◆ Your goal:
According to the forum thread on token_replace, what is the size of the file token-sanitize-9.patch?

◆ Source passage:
= Beginning of Section =

Resulting string format of token_replace(..., array('sanitize' => FALSE)) is undefined [#974782]

Comment	File	Size	Author
#27	token-sanitize-13.patch	67.78 KB	c960657
#26	token-sanitize-12.patch	66.02 KB	c960657
#25	token-sanitize-11.patch	66.87 KB	c960657
#23	token-sanitize-10.patch	66.67 KB	c960657
#22	token-sanitize-9.patch	70.48 KB	c960657
#20	token-sanitize-8.patch	70.34 KB	c960657
#16	token-sanitize-7.patch	38.18 KB	c960657
#11	token-sanitize-5.patch	35.43 KB	c960657
#10	token-sanitize-4.patch	52.07 KB	c960657
	token-sanitize-3.patch	50.97 KB	c960657

Comment #2

German

Karlsruhe

commented 17 November 2010 at 21:44

+++ modules/comment/comment.tokens.inc	17 Nov 2010 20:13:33 -0000
@@ -122,86 +122,85 @@ function comment_tokens($type, $tokens, 
-          $replacements[$original] = $sanitize ? check_plain($mail) : $mail;
+          $replacements[$original] = check_plain($mail);

Changes like this are definitely wrong. When $sanitize is FALSE, then the caller is asking for the original, raw token values, not to be output, but used in other contexts.

Powered by Dreditor.

Log in or register to post comments

Comment #3

dave reid

he/him

English

Nebraska USA

commented 17 November 2010 at 21:46

I would much rather prefer we can pass in $options['output'] = 'plain' or $options['output'] = 'html' or similar. By automatically applying check_plain() to token results we're removing flexibility to contrib modules that need the raw output.

Log in or register to post comments

Comment #4

c960657 commented 17 November 2010 at 23:08

Changes like this are definitely wrong. When $sanitize is FALSE, then the caller is asking for the original, raw token values, not to be output, but used in other contexts.

I think that depends on whether $sanitize == FALSE is supposed to indicate 1) that the output is plain text, or 2) that the output is unsanitized HTML (that should be passed through filter_xss_admin(), not check_plain()). I thought there was consensus about case 1 (i.e. the behaviour is similar to the CHECK_PLAIN/PASS_THROUGH option for drupal_set_title()).

= End of Section =

◆ Material provided:
= Beginning of Section =

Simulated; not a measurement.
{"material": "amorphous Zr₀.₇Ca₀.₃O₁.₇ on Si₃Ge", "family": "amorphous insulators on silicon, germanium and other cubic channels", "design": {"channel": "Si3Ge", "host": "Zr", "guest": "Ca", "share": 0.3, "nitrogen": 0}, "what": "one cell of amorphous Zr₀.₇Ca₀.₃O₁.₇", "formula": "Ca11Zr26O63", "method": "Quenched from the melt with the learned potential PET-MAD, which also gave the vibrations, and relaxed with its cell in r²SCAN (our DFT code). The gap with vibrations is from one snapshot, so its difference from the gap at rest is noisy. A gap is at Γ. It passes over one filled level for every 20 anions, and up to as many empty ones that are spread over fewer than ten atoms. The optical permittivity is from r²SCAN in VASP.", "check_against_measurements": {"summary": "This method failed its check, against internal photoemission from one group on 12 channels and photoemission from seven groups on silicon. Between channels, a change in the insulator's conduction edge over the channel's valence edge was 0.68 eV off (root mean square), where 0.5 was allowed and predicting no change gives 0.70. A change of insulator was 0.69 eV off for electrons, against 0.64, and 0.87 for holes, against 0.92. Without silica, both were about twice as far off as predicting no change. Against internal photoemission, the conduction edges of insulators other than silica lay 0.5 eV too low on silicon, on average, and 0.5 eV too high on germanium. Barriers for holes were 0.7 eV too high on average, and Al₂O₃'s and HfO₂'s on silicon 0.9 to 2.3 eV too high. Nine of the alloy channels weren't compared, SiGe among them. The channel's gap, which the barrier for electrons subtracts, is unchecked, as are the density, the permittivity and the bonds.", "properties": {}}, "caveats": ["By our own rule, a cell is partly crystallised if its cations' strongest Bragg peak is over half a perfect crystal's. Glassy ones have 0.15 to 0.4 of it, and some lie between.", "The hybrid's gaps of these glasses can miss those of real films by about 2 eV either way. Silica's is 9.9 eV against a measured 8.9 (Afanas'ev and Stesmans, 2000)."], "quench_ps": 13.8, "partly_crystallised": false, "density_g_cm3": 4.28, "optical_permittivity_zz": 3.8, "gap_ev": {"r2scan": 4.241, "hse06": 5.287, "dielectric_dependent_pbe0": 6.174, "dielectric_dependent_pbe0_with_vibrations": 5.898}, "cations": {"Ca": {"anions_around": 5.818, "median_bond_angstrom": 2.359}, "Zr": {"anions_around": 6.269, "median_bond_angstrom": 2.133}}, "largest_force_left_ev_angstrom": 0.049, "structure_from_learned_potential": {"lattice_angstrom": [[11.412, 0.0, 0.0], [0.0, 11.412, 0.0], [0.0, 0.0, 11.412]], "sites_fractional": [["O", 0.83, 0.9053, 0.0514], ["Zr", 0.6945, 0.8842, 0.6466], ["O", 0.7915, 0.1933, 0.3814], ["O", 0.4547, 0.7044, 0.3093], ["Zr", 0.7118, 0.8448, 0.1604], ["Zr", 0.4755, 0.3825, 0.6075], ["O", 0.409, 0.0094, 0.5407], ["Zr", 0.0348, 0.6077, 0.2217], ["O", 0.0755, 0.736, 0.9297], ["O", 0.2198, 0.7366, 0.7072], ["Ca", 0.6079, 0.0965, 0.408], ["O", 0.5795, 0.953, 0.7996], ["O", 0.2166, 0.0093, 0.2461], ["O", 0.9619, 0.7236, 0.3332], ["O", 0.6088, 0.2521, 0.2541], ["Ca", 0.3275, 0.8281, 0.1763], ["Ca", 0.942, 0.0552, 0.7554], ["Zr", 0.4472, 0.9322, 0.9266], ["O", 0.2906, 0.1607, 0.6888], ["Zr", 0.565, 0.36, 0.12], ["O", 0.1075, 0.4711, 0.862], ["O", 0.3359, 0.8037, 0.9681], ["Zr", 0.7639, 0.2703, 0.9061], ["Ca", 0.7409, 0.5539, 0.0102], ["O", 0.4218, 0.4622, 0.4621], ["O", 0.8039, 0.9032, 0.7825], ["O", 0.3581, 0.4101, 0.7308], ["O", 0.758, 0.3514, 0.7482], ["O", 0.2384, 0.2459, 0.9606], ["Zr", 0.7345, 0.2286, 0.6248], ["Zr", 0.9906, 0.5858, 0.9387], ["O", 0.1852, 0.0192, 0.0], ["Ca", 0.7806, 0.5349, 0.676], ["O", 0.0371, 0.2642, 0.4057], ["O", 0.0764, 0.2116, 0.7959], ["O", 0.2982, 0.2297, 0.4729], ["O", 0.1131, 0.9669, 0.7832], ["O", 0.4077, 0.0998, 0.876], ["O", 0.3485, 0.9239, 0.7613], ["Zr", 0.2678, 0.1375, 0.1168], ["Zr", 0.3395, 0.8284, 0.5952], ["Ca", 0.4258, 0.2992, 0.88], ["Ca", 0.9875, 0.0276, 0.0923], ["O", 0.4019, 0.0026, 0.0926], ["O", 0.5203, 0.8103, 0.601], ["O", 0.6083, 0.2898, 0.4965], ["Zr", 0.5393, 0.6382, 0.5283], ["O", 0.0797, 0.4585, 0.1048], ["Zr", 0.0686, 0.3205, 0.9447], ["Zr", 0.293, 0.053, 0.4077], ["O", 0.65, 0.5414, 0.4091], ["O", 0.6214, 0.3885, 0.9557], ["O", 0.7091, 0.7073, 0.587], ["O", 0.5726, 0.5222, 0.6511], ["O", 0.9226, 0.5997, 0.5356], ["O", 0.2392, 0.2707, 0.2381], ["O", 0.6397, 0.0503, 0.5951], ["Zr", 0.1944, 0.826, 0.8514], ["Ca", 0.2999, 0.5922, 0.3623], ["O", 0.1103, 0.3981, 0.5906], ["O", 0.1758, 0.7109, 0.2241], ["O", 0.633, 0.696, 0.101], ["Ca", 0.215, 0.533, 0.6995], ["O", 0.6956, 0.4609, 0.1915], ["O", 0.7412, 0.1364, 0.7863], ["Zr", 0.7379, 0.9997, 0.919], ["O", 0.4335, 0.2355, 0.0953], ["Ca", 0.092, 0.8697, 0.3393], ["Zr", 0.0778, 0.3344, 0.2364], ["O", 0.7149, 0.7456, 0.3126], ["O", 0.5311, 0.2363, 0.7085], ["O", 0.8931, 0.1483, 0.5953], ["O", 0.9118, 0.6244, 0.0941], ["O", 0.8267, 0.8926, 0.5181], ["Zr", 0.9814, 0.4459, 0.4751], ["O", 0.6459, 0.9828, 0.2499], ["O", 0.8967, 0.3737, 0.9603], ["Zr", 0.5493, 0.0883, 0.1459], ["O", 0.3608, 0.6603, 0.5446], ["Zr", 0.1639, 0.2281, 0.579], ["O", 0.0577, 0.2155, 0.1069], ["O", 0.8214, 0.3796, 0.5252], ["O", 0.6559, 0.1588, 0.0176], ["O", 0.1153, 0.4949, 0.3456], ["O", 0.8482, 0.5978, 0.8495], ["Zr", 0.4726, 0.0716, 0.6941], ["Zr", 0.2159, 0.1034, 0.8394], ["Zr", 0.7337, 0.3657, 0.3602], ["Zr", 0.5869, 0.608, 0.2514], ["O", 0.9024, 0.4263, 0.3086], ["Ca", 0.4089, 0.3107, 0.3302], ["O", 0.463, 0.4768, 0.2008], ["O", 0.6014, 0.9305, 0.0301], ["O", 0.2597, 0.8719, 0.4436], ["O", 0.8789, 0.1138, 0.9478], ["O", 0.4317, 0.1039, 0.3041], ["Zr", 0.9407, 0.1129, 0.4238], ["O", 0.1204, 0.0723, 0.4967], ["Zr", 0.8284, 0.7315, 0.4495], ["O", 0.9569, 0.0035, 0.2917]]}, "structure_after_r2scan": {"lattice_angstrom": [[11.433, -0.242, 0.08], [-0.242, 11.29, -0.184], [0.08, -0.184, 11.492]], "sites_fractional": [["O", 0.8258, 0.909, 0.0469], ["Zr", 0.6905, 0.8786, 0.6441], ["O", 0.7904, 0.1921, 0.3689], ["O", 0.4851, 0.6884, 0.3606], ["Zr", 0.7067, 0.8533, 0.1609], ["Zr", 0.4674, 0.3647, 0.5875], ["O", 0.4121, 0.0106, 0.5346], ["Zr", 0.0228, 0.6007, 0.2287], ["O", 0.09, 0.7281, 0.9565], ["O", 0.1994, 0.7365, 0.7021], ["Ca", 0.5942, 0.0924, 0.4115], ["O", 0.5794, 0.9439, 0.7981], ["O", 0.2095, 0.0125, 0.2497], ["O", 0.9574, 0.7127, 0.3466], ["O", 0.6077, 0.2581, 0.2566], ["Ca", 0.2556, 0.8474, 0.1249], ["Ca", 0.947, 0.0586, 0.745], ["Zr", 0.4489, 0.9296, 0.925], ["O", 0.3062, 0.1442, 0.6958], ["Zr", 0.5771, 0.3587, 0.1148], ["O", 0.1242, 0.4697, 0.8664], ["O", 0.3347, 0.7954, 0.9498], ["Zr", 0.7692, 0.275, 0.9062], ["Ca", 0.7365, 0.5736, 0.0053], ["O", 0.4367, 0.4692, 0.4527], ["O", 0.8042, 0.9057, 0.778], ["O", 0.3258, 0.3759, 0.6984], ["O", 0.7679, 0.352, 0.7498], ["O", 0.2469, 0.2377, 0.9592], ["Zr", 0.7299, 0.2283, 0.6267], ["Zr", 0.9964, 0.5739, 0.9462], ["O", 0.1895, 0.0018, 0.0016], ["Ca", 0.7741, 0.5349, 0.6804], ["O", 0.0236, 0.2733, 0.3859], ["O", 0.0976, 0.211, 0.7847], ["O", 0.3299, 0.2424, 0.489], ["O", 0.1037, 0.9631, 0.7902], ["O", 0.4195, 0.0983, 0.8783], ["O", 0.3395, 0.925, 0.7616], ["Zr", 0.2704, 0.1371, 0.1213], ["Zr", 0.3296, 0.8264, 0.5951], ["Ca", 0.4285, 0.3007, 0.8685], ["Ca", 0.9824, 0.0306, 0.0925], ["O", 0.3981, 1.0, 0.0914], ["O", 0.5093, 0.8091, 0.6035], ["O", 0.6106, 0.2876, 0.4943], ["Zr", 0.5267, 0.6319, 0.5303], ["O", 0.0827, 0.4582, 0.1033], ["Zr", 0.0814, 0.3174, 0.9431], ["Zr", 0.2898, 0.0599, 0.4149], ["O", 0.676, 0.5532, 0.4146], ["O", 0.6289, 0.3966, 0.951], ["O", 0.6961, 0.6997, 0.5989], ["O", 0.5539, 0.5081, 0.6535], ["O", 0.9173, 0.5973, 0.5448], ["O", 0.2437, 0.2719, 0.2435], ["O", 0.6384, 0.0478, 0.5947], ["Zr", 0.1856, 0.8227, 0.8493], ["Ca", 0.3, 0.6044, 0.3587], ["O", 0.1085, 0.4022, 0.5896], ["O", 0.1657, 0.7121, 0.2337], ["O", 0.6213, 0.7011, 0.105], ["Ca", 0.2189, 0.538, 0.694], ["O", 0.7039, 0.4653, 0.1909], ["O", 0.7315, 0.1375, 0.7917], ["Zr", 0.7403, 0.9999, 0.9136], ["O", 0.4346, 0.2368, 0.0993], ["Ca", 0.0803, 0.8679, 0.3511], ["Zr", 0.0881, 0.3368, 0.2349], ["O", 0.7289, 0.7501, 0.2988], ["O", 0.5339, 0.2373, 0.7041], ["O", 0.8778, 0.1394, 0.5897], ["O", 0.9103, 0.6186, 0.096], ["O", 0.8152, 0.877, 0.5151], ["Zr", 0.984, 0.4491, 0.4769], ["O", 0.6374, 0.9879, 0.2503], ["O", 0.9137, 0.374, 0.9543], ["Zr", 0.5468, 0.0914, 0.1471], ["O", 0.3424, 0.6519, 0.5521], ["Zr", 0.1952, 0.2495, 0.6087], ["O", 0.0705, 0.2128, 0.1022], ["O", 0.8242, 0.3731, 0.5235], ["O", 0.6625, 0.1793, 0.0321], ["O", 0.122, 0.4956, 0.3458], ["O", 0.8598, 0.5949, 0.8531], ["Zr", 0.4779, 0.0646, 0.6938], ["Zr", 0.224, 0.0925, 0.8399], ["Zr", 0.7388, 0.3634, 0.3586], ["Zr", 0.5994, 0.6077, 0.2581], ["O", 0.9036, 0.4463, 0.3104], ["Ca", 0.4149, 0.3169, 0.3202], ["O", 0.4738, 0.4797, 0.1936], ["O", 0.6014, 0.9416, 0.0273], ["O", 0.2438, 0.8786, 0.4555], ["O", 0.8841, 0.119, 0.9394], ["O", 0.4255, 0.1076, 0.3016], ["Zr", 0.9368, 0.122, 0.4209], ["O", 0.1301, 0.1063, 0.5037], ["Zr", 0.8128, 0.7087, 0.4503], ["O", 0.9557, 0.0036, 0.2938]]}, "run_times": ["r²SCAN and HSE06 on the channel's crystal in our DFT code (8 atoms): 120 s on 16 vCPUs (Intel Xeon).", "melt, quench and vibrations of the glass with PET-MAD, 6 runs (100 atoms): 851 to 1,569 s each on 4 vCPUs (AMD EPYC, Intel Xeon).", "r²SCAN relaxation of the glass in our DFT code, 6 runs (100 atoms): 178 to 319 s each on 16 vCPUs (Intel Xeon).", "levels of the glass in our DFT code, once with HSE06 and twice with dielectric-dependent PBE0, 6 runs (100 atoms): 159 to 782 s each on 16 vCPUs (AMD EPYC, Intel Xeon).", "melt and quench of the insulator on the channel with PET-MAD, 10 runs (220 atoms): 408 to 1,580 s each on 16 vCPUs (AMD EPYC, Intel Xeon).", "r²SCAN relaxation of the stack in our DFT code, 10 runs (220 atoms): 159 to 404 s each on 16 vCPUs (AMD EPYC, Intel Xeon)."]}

= End of Section =

◆ Answer to the exercise:
70.48 KB